Saturday, March 17, 2007
Zebraman (Takashi Miike, 2004)
Zebraman (Takashi Miike, 2004)
Takashi Miike’s Zebraman (2004) is an interesting mixture of comedy and the superhero film. The main character Ichikawa is a school teacher who is disrespected by his students, faculty, and even his own family. His daughter intentionally disobeys his orders and says it’s his fault that his son Kazuki is bullied at school, while Ichikawa’s wife is unfaithful. Ichikawa takes solace in escaping in his fantasies when he makes a costume and dresses up as Zebraman, his favorite 60s television show hero. His dreams soon become real as he gains super powers and must combat aliens.
Instead of strictly mocking or parodying the superhero genre, Miike instead pokes fun here and there, but doesn’t rely entirely on the comic aspects to carry the film. Although there is some overt slapstick comedy, some of the comedy is a bit more subtle, such as The Ring parody on the superhero television show Ichikawa is watching early in the film or the absurdity of the Zebraman song lyrics “he makes black and white clear” or even his ridiculous special moves the “Screw Punch and Zebra Kick.”
So while the audience knows not to take this film too seriously, the narrative still depends on the drama of watching Ichikawa’s pathetic character achieve his dreams and save the world. Despite all of the campy elements and comical scenes, Zebraman plays out more like a lighthearted nostalgic homage to the genre than a satire. Like all classic Japanese superhero shows, Zebraman has a theme song, and special maneuvers he uses in combat as I mentioned before. During the final battle he must overcome his inability and doubts about being able to fly to fight a gigantic alien blob.

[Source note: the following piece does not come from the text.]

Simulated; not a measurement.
{"material": "GaN/In₀.₀₆₂₅Al₀.₅Ga₀.₄₃₇₅N on GaN(0001)", "family": "junctions of wurtzite nitrides and oxides", "design": {"substrate": "GaN", "face": "0001", "first": "GaN", "second": "In0.0625Al0.5Ga0.4375N"}, "junction": "GaN/In₀.₀₆₂₅Al₀.₅Ga₀.₄₃₇₅N on GaN(0001)", "substrate": "GaN", "face": "0001", "method": "VASP. Each layer is strained to the substrate's lattice and relaxed in r²SCAN+rVV10. Its band edges are HSE06's, plus the shift that spin–orbit coupling gives the valence edge in r²SCAN. A superlattice of the two, relaxed in r²SCAN, lines them up. An alloy's conduction edge is the centre of its lowest unfolded valley.", "check_against_measurements": {"summary": "Against ten measured wurtzite junctions, all with GaN or ZnO as one side, changes in the barrier for holes were worse than predicting none. That comes from ScAlN on GaN, which missed a second-hand value (Jin et al., 2020, as quoted by Lonergan et al., 2026) by 0.79 eV. Our DFT code gives the same barrier within 0.01, and the cause is unchecked. Scandium was left out of these rules after that was seen. The other nine missed by 0.07 on average, where their measured barriers average only 0.11 and none is over 0.25, so they miss the bar too. Of four barriers for electrons, two came out at about half the measured value, and one at over twice it. Larger barriers are unchecked, and the gaps weren't scored.", "properties": {"barrier for electrons": {"bar": "missed, with only four measured junctions against the six needed, which were 0.18 eV off on barriers that average 0.33", "least_change_taken_as_resolved": "0.35 eV"}, "barrier for holes": {"bar": "missed, with an error in a change of 0.25 eV, or 0.09 without one junction with scandium, where predicting no change has 0.17 and the bar is half of that", "least_change_taken_as_resolved": "0.35 eV"}}, "failed": {"barrier for holes, counting one junction with scandium, which was then left out of the family": "an error in a change of 0.25 eV, against a bar of 0.09 and 0.17 for predicting no change"}}, "limits": "The atoms are at rest and the interfaces abrupt. Each layer is taken as coherent and uniform, whether or not it could be grown so. This method's gaps are mostly too small, by up to about 0.3 eV in cubic III–V compounds, 0.5 in cubic II–VI ones and 0.9 in ZnO, so it can close a narrow gap that is really open. On this polar face the layers' polarisation gives them fields. The barriers are the steps at the interfaces, without those. An alloy's small cell can split its top valence bands without any strain, which lifts its valence edge. The small cell also mixes the valleys, so the conduction edge can lie 0.3 eV above the cell's lowest level, and is then uncertain by about 0.1. The line-up is the mean over two cuts of the alloy's cell, of which the first is shown.", "definition": "A barrier is the step in energy that a carrier meets in passing from the first layer into the second, as the mean of the superlattice's two interfaces. For electrons it is the second layer's conduction edge less the first's, and for holes the first layer's valence edge less the second's.", "barriers_eV": {"HSE06": {"electrons": 0.356, "holes": 0.218}, "HSE06 with spin–orbit coupling": {"electrons": 0.356, "holes": 0.22}}, "alignment_as_calculated": "of type I, with both carriers in the first layer, though its smaller barrier is near enough to zero for the method's error to change the type", "fields_along_0001_in_the_superlattices_layers_MV_per_cm": [-1.2, 2.3], "first_layer": {"material": "GaN", "cell": "four atoms", "unstrained_a_by_Vegards_law_A": 3.182, "mean_strain_in_plane_percent": 0.0, "strain_along_growth_axis_percent": -0.0, "mean_tensile_stress_in_plane_GPa": 0.0, "mean_bond_lengths_A": {"Ga–N": 1.947}, "band_gap_eV": {"HSE06": 3.224, "HSE06 with spin–orbit coupling": 3.223}, "HSE06_valleys_above_conduction_edge_eV": {"Γ": [-0.0], "U": [2.18, 2.18, 2.18], "K": [3.11], "M": [3.15, 3.15, 3.15]}, "r2SCAN_splitting_of_top_two_valence_bands_eV": 0.004, "structure_before_relaxing": {"cell_A": [[3.182, 0.0, 0.0], [-1.591, 2.756, 0.0], [0.0, 0.0, 5.181]], "symbols": ["Ga", "N", "Ga", "N"], "positions_A": [[0.0, 1.837, 1.295], [0.0, 1.837, 3.238], [1.591, 0.919, 3.886], [1.591, 0.919, 0.648]]}, "structure_after_relaxing": {"cell_A": [[3.182, 0.0, 0.0], [-1.591, 2.756, 0.0], [0.0, 0.0, 5.181]], "symbols": ["Ga", "N", "Ga", "N"], "positions_A": [[0.0, 1.837, 1.291], [0.0, 1.837, 3.243], [1.591, 0.919, 3.881], [1.591, 0.919, 0.652]]}}, "second_layer": {"material": "In0.0625Al0.5Ga0.4375N", "cell": "one special quasirandom structure of 32 atoms", "unstrained_a_by_Vegards_law_A": 3.164, "mean_strain_in_plane_percent": 0.57, "strain_along_growth_axis_percent": -0.08, "mean_tensile_stress_in_plane_GPa": 2.8, "mean_bond_lengths_A": {"Al–N": 1.904, "Ga–N": 1.957, "In–N": 2.096}, "band_gap_eV": {"HSE06": 3.799, "HSE06 with spin–orbit coupling": 3.799}, "HSE06_valleys_above_conduction_edge_eV": {"Γ": [0.0], "U": [1.75, 1.73, 1.75], "K": [2.34], "M": [2.5, 2.5, 2.56]}, "r2SCAN_splitting_of_top_two_valence_bands_by_strain_and_the_cells_low_symmetry_eV": 0.095, "structure_before_relaxing": {"cell_A": [[6.364, 0.0, 0.0], [-3.182, 5.511, 0.0], [0.0, 0.0, 10.183]], "symbols": ["Al", "N", "In", "N", "Al", "N", "Ga", "N", "Al", "N", "Ga", "N", "Ga", "N", "Al", "N", "Ga", "N", "Al", "N", "Ga", "N", "Al", "N", "Al", "N", "Ga", "N", "Ga", "N", "Al", "N"], "positions_A": [[0.0, 1.837, 1.273], [0.0, 1.837, 3.182], [1.591, 0.919, 3.819], [1.591, 0.919, 0.636], [0.0, 1.837, 6.365], [0.0, 1.837, 8.274], [1.591, 0.919, 8.91], [1.591, 0.919, 5.728], [-1.591, 4.593, 1.273], [-1.591, 4.593, 3.182], [0.0, 3.674, 3.819], [0.0, 3.674, 0.636], [-1.591, 4.593, 6.365], [-1.591, 4.593, 8.274], [0.0, 3.674, 8.91], [0.0, 3.674, 5.728], [3.182, 1.837, 1.273], [3.182, 1.837, 3.182], [4.773, 0.919, 3.819], [4.773, 0.919, 0.636], [3.182, 1.837, 6.365], [3.182, 1.837, 8.274], [4.773, 0.919, 8.91], [4.773, 0.919, 5.728], [1.591, 4.593, 1.273], [1.591, 4.593, 3.182], [3.182, 3.674, 3.819], [3.182, 3.674, 0.636], [1.591, 4.593, 6.365], [1.591, 4.593, 8.274], [3.182, 3.674, 8.91], [3.182, 3.674, 5.728]]}, "structure_after_relaxing": {"cell_A": [[6.364, 0.0, 0.0], [-3.182, 5.511, 0.0], [0.0, 0.0, 10.21]], "symbols": ["Al", "N", "In", "N", "Al", "N", "Ga", "N", "Al", "N", "Ga", "N", "Ga", "N", "Al", "N", "Ga", "N", "Al", "N", "Ga", "N", "Al", "N", "Al", "N", "Ga", "N", "Ga", "N", "Al", "N"], "positions_A": [[-0.023, 1.848, 1.22], [-0.13, 1.869, 3.097], [1.58, 0.914, 3.825], [1.554, 0.903, 0.69], [-0.019, 1.844, 6.423], [-0.053, 1.868, 8.32], [1.579, 0.926, 8.931], [1.558, 0.937, 5.953], [-1.589, 4.57, 1.203], [-1.587, 4.48, 3.077], [-0.006, 3.664, 3.786], [0.012, 3.675, 0.63], [-1.585, 4.57, 6.432], [-1.591, 4.544, 8.385], [0.006, 3.673, 8.942], [0.002, 3.63, 5.766], [3.205, 1.845, 1.223], [3.309, 1.866, 3.162], [4.783, 0.926, 3.792], [4.811, 0.889, 0.608], [3.21, 1.843, 6.42], [3.224, 1.863, 8.379], [4.777, 0.914, 8.935], [4.817, 0.94, 5.717], [1.588, 4.597, 1.236], [1.588, 4.636, 3.155], [3.188, 3.676, 3.784], [3.169, 3.719, 0.622], [1.591, 4.599, 6.38], [1.588, 4.595, 8.354], [3.172, 3.682, 8.944], [3.186, 3.676, 5.751]]}}, "superlattice_before_relaxing": {"cell_A": [[6.364, 0.0, 0.0], [-3.182, 5.511, 0.0], [0.0, 0.0, 30.857]], "symbols": ["Ga", "N", "Ga", "N", "Ga", "N", "Ga", "N", "Ga", "N", "Ga", "N", "Ga", "N", "Ga", "N", "Ga", "N", "Ga", "N", "Ga", "N", "Ga", "N", "Ga", "N", "Ga", "N", "Ga", "N", "Ga", "N", "Ga", "N", "Ga", "N", "Ga", "N", "Ga", "N", "Ga", "N", "Ga", "N", "Ga", "N", "Ga", "N", "Al", "N", "In", "N", "Al", "N", "Ga", "N", "Al", "N", "Ga", "N", "Ga", "N", "Al", "N", "Ga", "N", "Al", "N", "Ga", "N", "Al", "N", "Al", "N", "Ga", "N", "Ga", "N", "Al", "N", "Al", "N", "In", "N", "Al", "N", "Ga", "N", "Ga", "N", "Al", "N", "Al", "N", "Ga", "N"], "positions_A": [[0.0, 1.837, 1.291], [-0.0, 1.837, 3.243], [1.591, 0.919, 3.881], [1.591, 0.919, 0.652], [0.0, 1.837, 6.471], [-0.0, 1.837, 8.423], [1.591, 0.919, 9.062], [1.591, 0.919, 5.833], [0.0, 1.837, 11.652], [-0.0, 1.837, 13.604], [1.591, 0.919, 14.243], [1.591, 0.919, 11.014], [-1.591, 4.593, 1.291], [-1.591, 4.593, 3.243], [-0.0, 3.674, 3.881], [0.0, 3.674, 0.652], [-1.591, 4.593, 6.471], [-1.591, 4.593, 8.423], [-0.0, 3.674, 9.062], [0.0, 3.674, 5.833], [-1.591, 4.593, 11.652], [-1.591, 4.593, 13.604], [-0.0, 3.674, 14.243], [0.0, 3.674, 11.014], [3.182, 1.837, 1.291], [3.182, 1.837, 3.243], [4.773, 0.919, 3.881], [4.773, 0.919, 0.652], [3.182, 1.837, 6.471], [3.182, 1.837, 8.423], [4.773, 0.919, 9.062], [4.773, 0.919, 5.833], [3.182, 1.837, 11.652], [3.182, 1.837, 13.604], [4.773, 0.919, 14.243], [4.773, 0.919, 11.014], [1.591, 4.593, 1.291], [1.591, 4.593, 3.243], [3.182, 3.674, 3.881], [3.182, 3.674, 0.652], [1.591, 4.593, 6.471], [1.591, 4.593, 8.423], [3.182, 3.674, 9.062], [3.182, 3.674, 5.833], [1.591, 4.593, 11.652], [1.591, 4.593, 13.604], [3.182, 3.674, 14.243], [3.182, 3.674, 11.014], [-0.023, 1.848, 16.762], [-0.13, 1.869, 18.639], [1.58, 0.914, 19.368], [1.554, 0.903, 16.233], [-0.019, 1.844, 21.966], [-0.053, 1.868, 23.862], [1.579, 0.926, 24.474], [1.558, 0.937, 21.495], [-1.589, 4.57, 16.746], [-1.587, 4.48, 18.619], [-0.006, 3.664, 19.329], [0.012, 3.675, 16.173], [-1.585, 4.57, 21.975], [-1.591, 4.544, 23.928], [0.006, 3.673, 24.484], [0.002, 3.63, 21.308], [3.205, 1.845, 16.765], [3.309, 1.866, 18.705], [4.783, 0.926, 19.335], [4.811, 0.889, 16.151], [3.21, 1.843, 21.963], [3.224, 1.863, 23.922], [4.777, 0.914, 24.477], [4.817, 0.94, 21.26], [1.588, 4.597, 16.778], [1.588, 4.636, 18.698], [3.188, 3.676, 19.327], [3.169, 3.719, 16.165], [1.591, 4.599, 21.923], [1.588, 4.595, 23.897], [3.172, 3.682, 24.486], [3.186, 3.676, 21.294], [-0.023, 1.848, 26.972], [-0.13, 1.869, 28.849], [1.58, 0.914, 29.577], [1.554, 0.903, 26.442], [-1.589, 4.57, 26.955], [-1.587, 4.48, 28.829], [-0.006, 3.664, 29.538], [0.012, 3.675, 26.382], [3.205, 1.845, 26.975], [3.309, 1.866, 28.914], [4.783, 0.926, 29.544], [4.811, 0.889, 26.36], [1.588, 4.597, 26.988], [1.588, 4.636, 28.907], [3.188, 3.676, 29.537], [3.169, 3.719, 26.374]]}, "superlattice_after_relaxing": {"cell_A": [[6.364, 0.0, 0.0], [-3.182, 5.511, 0.0], [0.0, 0.0, 30.857]], "symbols": ["Ga", "N", "Ga", "N", "Ga", "N", "Ga", "N", "Ga", "N", "Ga", "N", "Ga", "N", "Ga", "N", "Ga", "N", "Ga", "N", "Ga", "N", "Ga", "N", "Ga", "N", "Ga", "N", "Ga", "N", "Ga", "N", "Ga", "N", "Ga", "N", "Ga", "N", "Ga", "N", "Ga", "N", "Ga", "N", "Ga", "N", "Ga", "N", "Al", "N", "In", "N", "Al", "N", "Ga", "N", "Al", "N", "Ga", "N", "Ga", "N", "Al", "N", "Ga", "N", "Al", "N", "Ga", "N", "Al", "N", "Al", "N", "Ga", "N", "Ga", "N", "Al", "N", "Al", "N", "In", "N", "Al", "N", "Ga", "N", "Ga", "N", "Al", "N", "Al", "N", "Ga", "N"], "positions_A": [[-0.022, 1.843, 1.314], [-0.011, 1.843, 3.264], [1.593, 0.921, 3.868], [1.59, 0.917, 0.811], [0.005, 1.837, 6.473], [0.003, 1.837, 8.426], [1.593, 0.919, 9.06], [1.593, 0.921, 5.829], [0.003, 1.838, 11.645], [0.003, 1.838, 13.599], [1.588, 0.917, 14.247], [1.593, 0.918, 11.014], [-1.589, 4.572, 1.324], [-1.589, 4.582, 3.271], [0.006, 3.677, 3.896], [-0.001, 3.672, 0.634], [-1.59, 4.597, 6.47], [-1.59, 4.595, 8.424], [-0.0, 3.675, 9.057], [0.005, 3.676, 5.846], [-1.589, 4.593, 11.649], [-1.588, 4.593, 13.604], [0.007, 3.675, 14.238], [-0.001, 3.674, 11.01], [3.207, 1.842, 1.306], [3.196, 1.842, 3.258], [4.774, 0.916, 3.899], [4.778, 0.919, 0.582], [3.181, 1.837, 6.473], [3.183, 1.838, 8.426], [4.774, 0.921, 9.06], [4.775, 0.917, 5.848], [3.182, 1.837, 11.652], [3.18, 1.836, 13.609], [4.777, 0.911, 14.225], [4.774, 0.921, 11.014], [1.591, 4.6, 1.27], [1.592, 4.597, 3.235], [3.179, 3.676, 3.893], [3.185, 3.676, 0.641], [1.593, 4.594, 6.482], [1.593, 4.594, 8.432], [3.186, 3.674, 9.06], [3.181, 3.676, 5.844], [1.591, 4.592, 11.636], [1.59, 4.59, 13.585], [3.177, 3.678, 14.233], [3.186, 3.673, 11.013], [-0.019, 1.844, 16.764], [-0.128, 1.866, 18.637], [1.578, 0.914, 19.377], [1.556, 0.899, 16.216], [-0.02, 1.843, 21.965], [-0.055, 1.868, 23.856], [1.577, 0.925, 24.47], [1.557, 0.936, 21.497], [-1.588, 4.573, 16.757], [-1.588, 4.482, 18.624], [-0.005, 3.662, 19.33], [0.01, 3.675, 16.2], [-1.585, 4.568, 21.974], [-1.593, 4.543, 23.921], [0.004, 3.673, 24.48], [0.002, 3.629, 21.305], [3.202, 1.841, 16.772], [3.307, 1.864, 18.708], [4.783, 0.927, 19.336], [4.809, 0.888, 16.172], [3.21, 1.843, 21.962], [3.223, 1.863, 23.916], [4.776, 0.914, 24.473], [4.817, 0.939, 21.256], [1.589, 4.596, 16.786], [1.588, 4.636, 18.7], [3.187, 3.675, 19.332], [3.173, 3.716, 16.186], [1.59, 4.599, 21.921], [1.585, 4.595, 23.89], [3.17, 3.681, 24.48], [3.185, 3.676, 21.293], [-0.027, 1.849, 26.963], [-0.134, 1.871, 28.837], [1.578, 0.913, 29.556], [1.55, 0.903, 26.432], [-1.594, 4.569, 26.944], [-1.593, 4.479, 28.811], [-0.009, 3.669, 29.52], [0.01, 3.675, 26.372], [3.201, 1.847, 26.964], [3.305, 1.87, 28.896], [4.777, 0.926, 29.523], [4.808, 0.889, 26.35], [1.587, 4.597, 26.976], [1.587, 4.636, 28.889], [3.185, 3.677, 29.53], [3.165, 3.719, 26.361]]}, "run_times": ["r²SCAN+rVV10 relaxation of a strained layer in VASP, 2 runs (4 to 32 atoms): 84 to 1,535 s each on 16 vCPUs (AMD EPYC, Intel Xeon).", "r²SCAN and HSE06 levels of a strained layer in VASP, 2 runs (4 to 32 atoms): 319 to 2,217 s each on 16 vCPUs (AMD EPYC).", "r²SCAN levels of a strained layer, without and with spin–orbit coupling, in VASP, 2 runs (4 to 32 atoms): 88 to 650 s each on 16 vCPUs (AMD EPYC, Intel Xeon).", "r²SCAN relaxation of the superlattice in VASP, 2 runs (96 atoms): 1,534 to 2,292 s each on 60 vCPUs (AMD EPYC, Intel Xeon)."]}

Ichikawa undergoes the inevitable Henchi transformation. During this scene, a light emits from the Z on the Zebraman costume and his cape begins to blow in the wind. Zebraman then spins in the air, and lowers his cape to reveal the costume change. The camera cuts to his feet and tilts up showing his once tattered homemade costume is now flashy and new. The music helps to punctuate the drama of the scene as rock music consisting of electric guitar and drums is cued up. After some dramatic words of encouragement and a miraculous demonstration from Asano the crippled boy who stands up, Zebraman finally flies and transforms once more. This time he transforms into an actual winged zebra and shoots a ‘Z’ into the alien, thus defeating him.
This films major intent is entertainment, but there are also some darker more serious issues addressed, which make it hard to write off as a simple comedy or superhero film. For example, we learn Asano’s father committed suicide which lead to his paralysis. The deterioration of Japanese society is also addressed in several scenes as well as Ichikawa’s daughters sexual deviancy, and his own desires of infidelity. The most overt and albeit cliché message that is really beaten over our heads, as it is reiterated by several different characters throughout, is to “believe in your dreams” and “do your best.”